MONTVILLE, NJ – Mayor Rich Conklin promised news in the near future to residents who attended the March 26 Montville Township Committee meeting. Residents have put pressure on the committee at the prior three meetings and did not stop at this one, asking once again about a parcel of land located at 205-207 Changebridge Road which reportedly has a contract between the Diocese of Paterson and a “shovel-ready” senior housing complex the Allegro Company wants to build. Area residents would like the committee to authorize open space funds be used to purchase the land, however the committee is showing resistance to publicly indicate what actions will be taken in the matter on the advice of Township Attorney Fred Semrau. Three former mayors, Tim Braden, John Rosellini and Jim Sandham, have appeared at the meetings and spoken during public session regarding purchasing the land. Rosellini has openly criticized the township committee for its use of open space funds to build and maintain structures on open space lands. These uses are supported by the open space ordinance but that has not deterred him.
Resident Irene Farkas came to the microphone and said the petition asking the committee to purchase the land is now at more than 600 signatures.
“Interest is not waning,” she told the committee. “[The number of signatures] has almost doubled in the last month. The contract between the developer and the Diocese is more than three years old. We question, what is the harm in moving forward in the eventuality that that contract ends? What is the harm in doing an appraisal?”
Conklin replied that 600 signatures “get our attention,” and the committee was doing its due diligence. The situation has been sent to the Open Space Committee for consideration, he said, as well as the Land Conservancy, which is an organization that the township contracts with for advice in such matters, for a “professional opinion.”
“We are ‘laymen’ up here,” he told Farkas. “Legal is also doing some things. I don’t want to speak about it but they are looking at all avenues of it. In the near future we will have a little more for you.”
Former mayor Jim Sandham came to the microphone to say that despite former mayor John Rosellini’s request at the last township committee meeting, open space should be purchased for additional reasons than to keep it from being developed.
Sandham said that the 1997 open space referendum stating “the township shall maintain and improve a system of public recreation including parks, open space and playgrounds […] for the establishment, maintenance and improvement of the public recreation system” was passed when Rosellini was mayor.
“There’s intelligence behind it, to be honest, because you don’t just buy property and let it not [be] maintained,” Sandham said. “For Rosellini to come forward and say that money [for maintenance] is misappropriated is entirely inappropriate.”
Sandham said that in his 12 years on the township committee, the committee evaluated between 10 and 12 properties that the Open Space Committee had listed and prioritized. The 205-207 Changebridge parcel was not on the list and was not considered for its open space potential, because it has no use for recreation, he said.
“[Don’t] buy a piece of property to stop development; you don’t buy a piece of property so it can be farmed forever,” he said.

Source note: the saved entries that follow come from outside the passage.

Relaxed structures from a DFT study of the aqueous half-reaction [CrO2Cl(OH)] + 2 H2O + 3 H⁺ + 3 e⁻ ⇌ [CrCl(OH)2(H2O)3]

They can include metastable forms and fragments. Learned potentials proposed many of the starting structures.

A dissolved species (1 Cl, 1 Cr, 8 H and 5 O atoms, quartet), relaxed in B3LYP-D4 in a continuum of water:
15
pbc="F F F"
Cr 0.095 -0.086 0.033
Cl 1.559 -0.668 -1.767
O -1.48 -0.885 -1.05
O 1.671 0.888 0.961
O 0.395 -1.693 0.988
O -0.269 1.755 -0.967
O -1.108 0.57 1.343
H -0.145 1.738 -1.93
H -2.205 -1.212 -0.49
H 2.542 0.481 0.82
H -1.24 -0.062 2.065
H 1.02 -2.264 0.516
H -1.161 2.113 -0.82
H -1.234 -1.627 -1.628
H 1.56 0.951 1.925

A dissolved species (1 Cl, 1 Cr, 8 H and 5 O atoms, quartet), relaxed in B3LYP-D4 in a continuum of water:
15
pbc="F F F"
Cr -0.124 -0.014 -0.071
Cl -1.067 -2.155 -0.567
O -1.785 0.889 -0.16
O 0.82 1.583 0.332
O 0.259 0.253 -2.09
O 1.779 -0.959 0.021
O -0.32 -0.421 1.951
H 1.775 -1.877 0.338
H -2.501 0.272 -0.375
H -0.275 0.383 2.497
H -0.402 -0.135 -2.687
H 0.232 2.351 0.374
H -1.144 -0.869 2.206
H 2.427 -0.491 0.574
H 0.327 1.19 -2.342

A dissolved species (1 Cl, 1 Cr, 8 H and 5 O atoms, quartet), relaxed in B3LYP-D4 in a continuum of water:
15
pbc="F F F"
Cr 0.184 0.011 0.397
Cl 2.284 -0.073 1.45
O -0.165 1.787 0.954
O -1.515 0.189 -0.827
O 1.212 0.653 -1.366
O 0.408 -1.919 -0.456
O -0.804 -0.867 1.749
H -0.994 -0.283 2.498
H -0.217 -2.58 -0.114
H -1.953 1.05 -0.717
H 0.772 1.375 -1.844
H 0.532 2.13 1.531
H 0.346 -1.97 -1.424
H -2.202 -0.475 -0.65
H 2.112 0.971 -1.182

A dissolved species (1 Cl, 1 Cr, 8 H and 5 O atoms, quartet), relaxed in B3LYP-D4 in a continuum of water:
15
pbc="F F F"
Cr 0.29 -0.067 0.122
Cl 1.506 0.335 -1.9
O -0.87 -0.356 1.592
O 1.842 -0.239 1.192
O -1.491 0.073 -1.025
O 0.293 -2.097 -0.31
O 0.216 1.982 0.436
H -0.586 2.286 0.895
H -0.384 -0.513 2.416
H -1.43 0.588 -1.846
H 2.643 -0.09 0.668
H -0.542 -2.543 -0.09
H 0.291 2.526 -0.367
H 0.477 -2.314 -1.24
H -2.256 0.429 -0.542

A dissolved species with 12 outer waters (1 Cl, 1 Cr, 32 H and 17 O atoms, quartet), relaxed in B3LYP-D4 in a continuum of water:
51
pbc="F F F"
Cr -0.11 -0.923 -0.383
Cl 1.278 -1.466 -2.276
O -1.495 -2.267 -1.046
O 1.28 0.471 0.197
O 0.732 -2.286 0.703
O -1.065 0.507 -1.513
O -1.266 -0.425 1.111
H -0.55 1.002 -2.198
H -2.443 -1.95 -1.07
H 2.231 0.148 0.244
H -1.316 -1.178 1.72
H 0.907 -1.94 1.603
H -1.594 1.211 -1.04
H -1.477 -3.1 -0.51
H 1.048 0.82 1.099
O -2.506 2.454 -0.376
H -1.904 2.931 0.239
H -3.08 1.891 0.189
O -3.747 0.366 0.895
H -4.196 0.296 1.751
H -2.801 0.041 1.039
O 2.708 1.035 -3.527
H 2.39 0.228 -3.063
H 3.292 1.473 -2.889
O 1.263 3.112 -0.808
H 0.828 3.033 -1.682
H 1.357 2.177 -0.525
O -4.016 -1.389 -1.164
H -4.08 -0.772 -0.392
H -4.666 -2.087 -0.991
O 3.233 -3.022 0.247
H 2.26 -2.797 0.365
H 3.48 -3.499 1.053
O 0.154 1.321 2.5
H -0.071 2.23 2.203
H -0.528 0.731 2.068
O -0.523 3.668 1.152
H 0.15 3.599 0.423
H -0.538 4.598 1.422
O 3.784 -0.366 0.269
H 4.229 -0.119 1.094
H 3.701 -1.356 0.301
O 0.242 2.156 -3.245
H -0.183 2.452 -4.064
H 1.138 1.818 -3.496
O 1.45 -1.139 3.268
H 1.148 -0.217 3.154
H 2.416 -1.087 3.203
O -0.89 -4.351 0.586
H -0.211 -3.633 0.773
H -1.437 -4.401 1.384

Sandham said in 2006 when he came on the township committee, the debt service (interest) on open space purchases was greater than the open space tax money being received by $30,000 to $50,000 per year, but the committee still looked at properties and used state and county funds, purchasing 39 acres on Millers Lane, which had recreation opportunity. Another 10-acre property was purchased on River Road, which would have caused flood damage, and once again county and state funds were used, he said.
Many purchases were made before he and Deb Nielson came onto the township committee, some good and some bad, he said.
“Under the definition of the referendum, paying $525,000 for two acres of wetlands which are restricted from use doesn’t promote recreation ability,” he said. “What it did do was prevent the owner of a property from having more impervious coverage utilization with those two other acres. So some former elected officials used open space funds to inhibit development.”
It’s difficult to turn down resident requests, but economic value has to be evaluated, whether the purchase will alleviate a problem, whether the purchase will increase adjacent open space, and most importantly, if it has recreational use and will benefit the entire town, Sandham said.
Conklin reiterated that due diligence was being done, and a decision would be made when all information comes in.
“As of today, that parcel is zoned for five or six single family homes,” he said.
Township Administrator Victor Canning asked that $350,000 that had been earmarked for removing municipal gas pumps at 86 River Road be changed in the budget for the repaving budget, to add more roads to the list. The township committee agreed unanimously. To report a pothole see: Potholes got you down?
The committee further discussed a demolition by neglect ordinance.